We posted yesterday on how the law should deal with consumer scams directed at older people in light of evidence that older people are more susceptible to deception. After the post, Ted Mermin, consumer-law expert and head of the Public Good Law Center, pointed out that some states' consumer protection statutes authorize greater penalties against a perpetrator of consumer deception if the victim is 65 or older (e.g., California, Delaware, and Arkansas). And, stepping beyond consumer law, section 3A1.1(b) of the 2010 federal sentencing guidelines authorize a sentence enhancement "if the defendant knew or should have known that a victim of the offense was a vulnerable victim . . .." The Sentencing Commission's "application notes" go on to say that "'vulnerable victim' means a person . . . who is unusually vulnerable due to age, physical or mental condition, or
who is otherwise particularly susceptible to the criminal conduct." (emphasis added) (Taken together, the guideline and application note are similar, though not identical, to section 3A1.1 of the 1987 Sentencing Guidelines.)

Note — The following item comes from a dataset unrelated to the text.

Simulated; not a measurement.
{"formula": "MgHg3Te4", "space_group": "I-42m", "property": "Seebeck coefficient against doping and temperature", "of": {"carriers": "holes"}, "method": {"name": "Boltzmann equation at a constant relaxation time, on r²SCAN's bands with spin–orbit coupling and without rVV10", "program": "The DFT code and BoltzTraP2 26.3.1", "known_error": "In our tests on 18 doped crystals with gaps under 1 eV in r²SCAN, it missed 76 measured coefficients by 24 μV/K in the median, and nine in ten by under 100."}, "notes": ["BoltzTraP2 interpolated the bands from 134 k-points that symmetry leaves distinct, and misses further points near the edges by about 1 meV.", "The undoped values hang on the gap, and the coefficient above all on the assumption that electrons and holes have the same relaxation time. At 300 K they hold only for a perfect crystal, since a real one's defects can outnumber so few carriers.", "Each mass is that of one parabolic band with as many holes and the same conductivity or Seebeck coefficient. Those are of the holes alone, and count the undoped crystal's own among them.", "The values without an axis are for grains of all orientations side by side.", "While one sign of carrier conducts, the coefficient depends on how the relaxation time changes with energy, and not on its length. The second set of values has scattering in proportion to the density of states, which in doped crystals missed measurements by more, nearly always falling short, and sometimes had the wrong sign.", "The highest power factor is sought among the dopings of 10¹⁷ to 10²¹ per cm³ that give the coefficient the carriers' own sign, and leave the Fermi level within 0.5 eV of the gap.", "Doping only moves the Fermi level in the static crystal's bands, which is crude at 10²¹ per cm³. Phonon drag and polarons are left out, and whether the crystal can be so doped or so heated isn't calculated.", "The remaining notes are on the crystal's structure and ground state.", "The ground state's two gaps alone don't show whether spin–orbit coupling has inverted the bands.", "With spin–orbit coupling a gap in r²SCAN+rVV10 is usually too narrow, unless the bands are inverted, so it needn't be nearer the real one than the gap without."], "caution": "Some of these results are doubtful; see the notes after them.", "values": {"net_doping_per_cm3": [1e+18, 1e+19, 1e+20, 1e+21], "seebeck_coefficient_microvolt_per_K": {"300 K": [442, 266, 103, 31], "600 K": [-53, 312, 176, 62], "900 K": [-86, 140, 224, 90]}, "seebeck_coefficient_with_scattering_by_density_of_states_microvolt_per_K": {"300 K": [-220, 196, 66, 7], "600 K": [-168, -231, 91, 19], "900 K": [-100, -159, -46, 31]}, "seebeck_coefficient_by_axis_microvolt_per_K": {"a": {"300 K": [442, 267, 103, 30], "600 K": [-56, 312, 176, 61], "900 K": [-88, 137, 223, 88]}, "c": {"300 K": [441, 265, 103, 31], "600 K": [-47, 314, 176, 63], "900 K": [-83, 146, 224, 92]}}, "conductivity_over_relaxation_time_1e18_per_ohm_m_s": {"300 K": [0.052, 0.51, 4.8, 38], "600 K": [0.26, 0.51, 4.6, 37], "900 K": [0.94, 0.81, 4.4, 36]}, "conductivity_over_relaxation_time_by_axis_1e18_per_ohm_m_s": {"a": {"300 K": [0.052, 0.51, 4.9, 38], "600 K": [0.26, 0.51, 4.6, 37], "900 K": [0.96, 0.82, 4.4, 36]}, "c": {"300 K": [0.052, 0.51, 4.8, 38], "600 K": [0.25, 0.51, 4.6, 37], "900 K": [0.91, 0.79, 4.4, 36]}}, "undoped_seebeck_coefficient_microvolt_per_K": {"300 K": -265, "600 K": -141, "900 K": -104}, "undoped_seebeck_coefficient_with_scattering_by_density_of_states_microvolt_per_K": {"300 K": -268, "600 K": -128, "900 K": -91}, "undoped_seebeck_coefficient_by_axis_microvolt_per_K": {"a": {"300 K": -266, "600 K": -142, "900 K": -105}, "c": {"300 K": -261, "600 K": -138, "900 K": -101}}, "undoped_conductivity_over_relaxation_time_1e18_per_ohm_m_s": {"300 K": 0.026, "600 K": 0.36, "900 K": 1.0}, "undoped_conductivity_over_relaxation_time_by_axis_1e18_per_ohm_m_s": {"a": {"300 K": 0.026, "600 K": 0.36, "900 K": 1.0}, "c": {"300 K": 0.025, "600 K": 0.34, "900 K": 0.99}}, "undoped_carriers_of_each_sign_per_cm3": {"300 K": 3.4e+16, "600 K": 7.1e+17, "900 K": 2.8e+18}, "fermi_level_below_the_valence_band_top_eV": {"300 K": [-0.07, -0.01, 0.09, 0.38], "600 K": [-0.18, -0.08, 0.07, 0.37], "900 K": [-0.26, -0.17, 0.02, 0.35]}, "conductivity_mass_in_electron_masses": {"300 K": [0.55, 0.56, 0.58, 0.74], "600 K": [0.59, 0.59, 0.61, 0.75], "900 K": [0.63, 0.63, 0.65, 0.78]}, "seebeck_mass_in_electron_masses": {"300 K": [0.77, 0.78, 0.8, 1.0], "600 K": [0.81, 0.81, 0.84, 1.1], "900 K": [0.86, 0.86, 0.88, 1.1]}, "highest_power_factor_over_relaxation_time_1e10_W_per_m_K2_s": {"300 K": 5.3, "600 K": 15, "900 K": 30}, "doping_at_that_power_factor_per_cm3": {"300 K": 6e+19, "600 K": 2e+20, "900 K": 6e+20}, "seebeck_coefficient_at_that_power_factor_microvolt_per_K": {"300 K": 130, "600 K": 122, "900 K": 110}, "gap_of_these_bands_eV": 0.19}, "structure": {"cell": {"a": 6.502, "c": 13.008}, "sites": [["Mg", "2a", 0, 0, 0], ["Hg", "2b", 0, 0, 0.5], ["Hg", "4d", 0, 0.5, 0.25], ["Te", "8i", 0.2471, 0.2471, 0.1236]], "relaxed_in": "r²SCAN+rVV10", "starting_structure": "a calculated one from the Alexandria database"}, "ground_state": {"method": "r²SCAN+rVV10", "program": "dft", "energy_above_hull_meV_per_atom": 13, "magnetic_order": "none"}, "notes_on_the_results": {"notes": ["The undoped crystal's own electrons and holes change the coefficient by 10 μV/K or more up to 10¹⁸ per cm³ at 300 K, up to 10¹⁹ at 600 K and up to 10¹⁹ at 900 K, and the second set's often at heavier doping and lower temperature too. Those values, of which some even have their sign reversed, hang on the gap, and on giving electrons and holes the same relaxation time. r²SCAN usually makes a gap too narrow. HSE06 gives these bands a gap of 0.54 eV.", "The bands have a gap of 0.19 eV, against a gap of 0.44 eV without spin–orbit coupling.", "Within 0.3 eV of their top, the valence bands have maxima at Γ (one valley, shared by 2 bands).", "The remaining notes are on the crystal's structure and ground state.", "In r²SCAN+rVV10, a gap as narrow as this crystal's is often half the real one, or less."]}, "run_times": {"this_property": ["r²SCAN single point, 2 runs (8 atoms): 9 s (32 k-points) and 15 s (147 k-points) on 4 vCPUs (AMD EPYC).", "r²SCAN single point with band energies, 2 runs (8 atoms, 75 k-points): 10 s (bands at 3 k-points) and 26 s (bands at 61 k-points) on 4 vCPUs (AMD EPYC).", "r²SCAN+SOC single point with band energies, 4 runs (8 atoms, 75 k-points): from 12 s (bands at 8 k-points) to 37 s (bands at 64 k-points) on 16 vCPUs (AMD EPYC), summing to 93 s.", "BoltzTraP2, band interpolation and Boltzmann transport (8 atoms, 8 bands, 134 irreducible k-points): 6 s on 4 vCPUs (AMD EPYC).", "BoltzTraP2, band interpolation and search for valleys (8 atoms, 8 bands, 134 irreducible k-points): 7 s on 4 vCPUs (AMD EPYC).", "Together these used 30 vCPU-minutes."]}}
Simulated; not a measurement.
{"formula": "Cs2Cu3CoF12", "space_group": "C2/m", "property": "relaxed structure and formation energy", "method": {"name": "r²SCAN+U (U = 2.3 eV on Co)", "program": "dft", "known_error": "On oxides and halides with a U in our tests, it missed measured formation enthalpies by 0.03 eV per atom and volumes by 1% on average. Its competing phases and elements may have used any of our builds. Put on one zero, their energies agreed within 0.13 meV per atom in nine of ten, but about one magnetic run in fifty ended in another state."}, "notes": ["A learned potential took the relaxation's first steps, and DFT finished it. No distortion of lower symmetry was looked for, except any that an order of spins or orbitals brings, so the crystal may be unstable against one.", "The hull is built from a list of measured and predicted phases of these elements, in the same method. Most of those were relaxed by a learned potential and then loosely by DFT, which in a few left the potential's cell as it was.", "The energies of the metals with a U, and of O₂, F₂ and Cl₂, each have a shift that is fitted to measured formation enthalpies.", "In our tests on fluorides of Cr and Co, the method favoured the metal's higher valence by about 0.2 eV per metal atom, which bears on the energy above the hull.", "A label such as Cu1 counts that element's sites, in the structure's order.", "The formation energy is relative to bcc Cs, fcc Cu, Co's fitted energy and F₂'s fitted energy.", "r²SCAN+U can choose the wrong magnetic order, or give one to a crystal that really has none.", "With a U, an order of the d orbitals can distort a crystal far more than it really does."], "caution": "Some of these results are doubtful; see the notes after them.", "values": {"formation_energy_eV_per_atom": -2.244, "band_gap_eV": 0.0, "states_at_fermi_level_per_eV_per_atom": 0.05, "unenhanced_sommerfeld_coefficient_mJ_per_K2_per_mol_of_atoms": 0.13, "density_g_per_cm3": 4.57, "volume_Å3_per_atom": 15.01, "magnetic_order": "ferrimagnetic", "kind_of_order_is_decided_in_this_method": false, "net_moment_μB_per_formula_unit": 2.0, "dimensions_of_bonding": 3, "is_polar": false, "nearest_neighbours_Å": {"Co–F": 1.84, "Cu–F": 1.9, "Cs–F": 3.02}, "neighbours": {"Cs": "17 F at 3.02 to 3.75 Å [1 more F at 3.85 Å]", "Cu1": "6 F (4 at 1.90 and 2 at 2.16 Å) [CuF₆ octahedron, uneven bonds, angles 87 to 93°]", "Cu2": "6 F (2 at 1.91, 2 at 1.93 and 2 at 1.96 Å) [CuF₆ octahedron]", "Co": "6 F (2 at 1.84 and 4 at 1.97 Å) [CoF₆ octahedron, angles 86 to 94°]", "F1": "1 Co at 1.84 Å, 1 Cu at 2.16 Å (Co–F–Cu 132°) and 1 Cs at 3.05 Å", "F2": "2 Cu at 1.96 Å (138° apart) and 2 Cs at 3.02 and 3.57 Å", "F3": "1 Cu at 1.91 Å, 1 Co at 1.97 Å (Cu–F–Co 139°) and 2 Cs at 3.24 and 3.53 Å", "F4": "2 Cu at 1.90 and 1.93 Å (139° apart) and 1 Cs at 3.19 Å"}, "shortest_distances_of_other_pairs_Å": {"Cu–Cu": 3.59, "Cu–Co": 3.64}}, "structure": {"cell": {"a": 12.333, "b": 7.329, "c": 7.313, "beta": 125.19}, "sites": [["Cs", "4i", 0.3817, 0, 0.6352], ["Cu", "2a", 0, 0, 0], ["Cu", "4e", 0.25, 0.25, 0], ["Co", "2c", 0, 0, 0.5], ["F", "4i", 0.0793, 0, 0.3508], ["F", "4i", 0.3188, 0, 0.0549], ["F", "8j", 0.1219, 0.1974, 0.6908], ["F", "8j", 0.1256, 0.1865, 0.0699]], "relaxed_in": "r²SCAN+U (U = 2.3 eV on Co)", "before_relaxation": {"source": "a calculated one from the Alexandria database", "space_group": "R-3m", "cell": {"a": 7.333, "c": 18.029}, "sites": [["Cs", "6c", 0, 0, 0.3771], ["Cu", "9d", 0.5, 0, 0.5], ["Co", "3a", 0, 0, 0], ["F", "18h", 0.1292, 0.8708, 0.9423], ["F", "18h", 0.1297, 0.8703, 0.189]]}}, "notes_on_the_results": {"notes": ["The states at the Fermi level are averaged over about 0.1 eV. Its bands overlap so little that this average may be what gives it most of them, so they and the Sommerfeld coefficient are only rough.", "The crystal's relaxation began in space group R-3m with 18 atoms in the primitive cell, and didn't keep that symmetry.", "Through its 6 F, each Cu shares corners with 4 Cu (Cu–F–Cu 138 to 139°) and 2 Co. Through its 6 F, Co shares corners with 6 Cu. That count leaves out Cs.", "No other structure of this formula was found to lie lower.", "The magnetic order is undecided, since the runs disagree on how the lowest states rank.", "Occupations of the d shells' natural orbitals, out of 1 for each spin, with U = 2.3 eV on Co: Co, majority 1.00 × 3, 0.99 × 2 and minority 1.00, 0.35, 0.17 × 2, 0.11.", "The electrons with a U may settle in several states, and this is the lowest that a search found in this cell. The orbitals with a U have less symmetry than the starting structure, and the atoms were free to follow.", "Any gap is under 0.05 eV, as the valence and conduction bands touch or nearly do. They are at most 0.02 eV apart.", "The crystal comes out as a metal with its U, which suits insulators: a U favours moments, and an order of charges or orbitals that would open a gap can be missed."]}, "run_times": {"relaxation_and_ground_state": ["The learned potential PET-OMat, first guess at the structure, which DFT may not use (18 atoms): 10 s on 4 vCPUs (AMD EPYC).", "r²SCAN+U single point, 2 runs (18 atoms, spin-polarised): 37 s (50 k-points) and 8.7 min (48 k-points) on 4 vCPUs (AMD EPYC).", "r²SCAN+U search for the lowest filling of the orbitals, 4 runs (18 atoms, spin-polarised, light settings): from 21 s (12 k-points) to 10 min (2×2×2 k-mesh) on 4 vCPUs, summing to 17 min.", "r²SCAN+U single point, 5 runs (18 atoms, spin-polarised): from 10 s (3×3×3 k-mesh, light settings) to 30 s (48 k-points) on 4 vCPUs, summing to 96 s.", "r²SCAN+U single point, 22 runs: from 6 s (18 atoms, 5×5×5 k-mesh, light settings) to 2.2 min (36 atoms, 192 k-points, spin-polarised) on 16 vCPUs, summing to 14 min.", "r²SCAN+U relaxation, 10 runs: from 46 s (18 atoms, 5×5×5 k-mesh, spin-polarised, 9 steps) to 4.3 min (18 atoms, 150 k-points, spin-polarised, 22 steps) on 16 vCPUs, summing to 15 min.", "r²SCAN+U single point with band energies, 5 runs (18 atoms, 384 k-points, spin-polarised): from 65 s (bands at 422 k-points) to 1.8 min (bands at 28 k-points) on 16 vCPUs, summing to 6.6 min.", "Together these used 11 vCPU-hours."]}}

All of these provisions authorize greater penalties for people who harm older people. That may satisfy the goal of retribution — in that we may prefer greater punishment for people who harm the vulnerable — and it may even deter some deceptive conduct aimed at older people. But greater punishment doesn't address the question raised by the study discussed in yesterday's post: whether the underlying rules against deception should be different for older people because they are particularly susceptible to deception.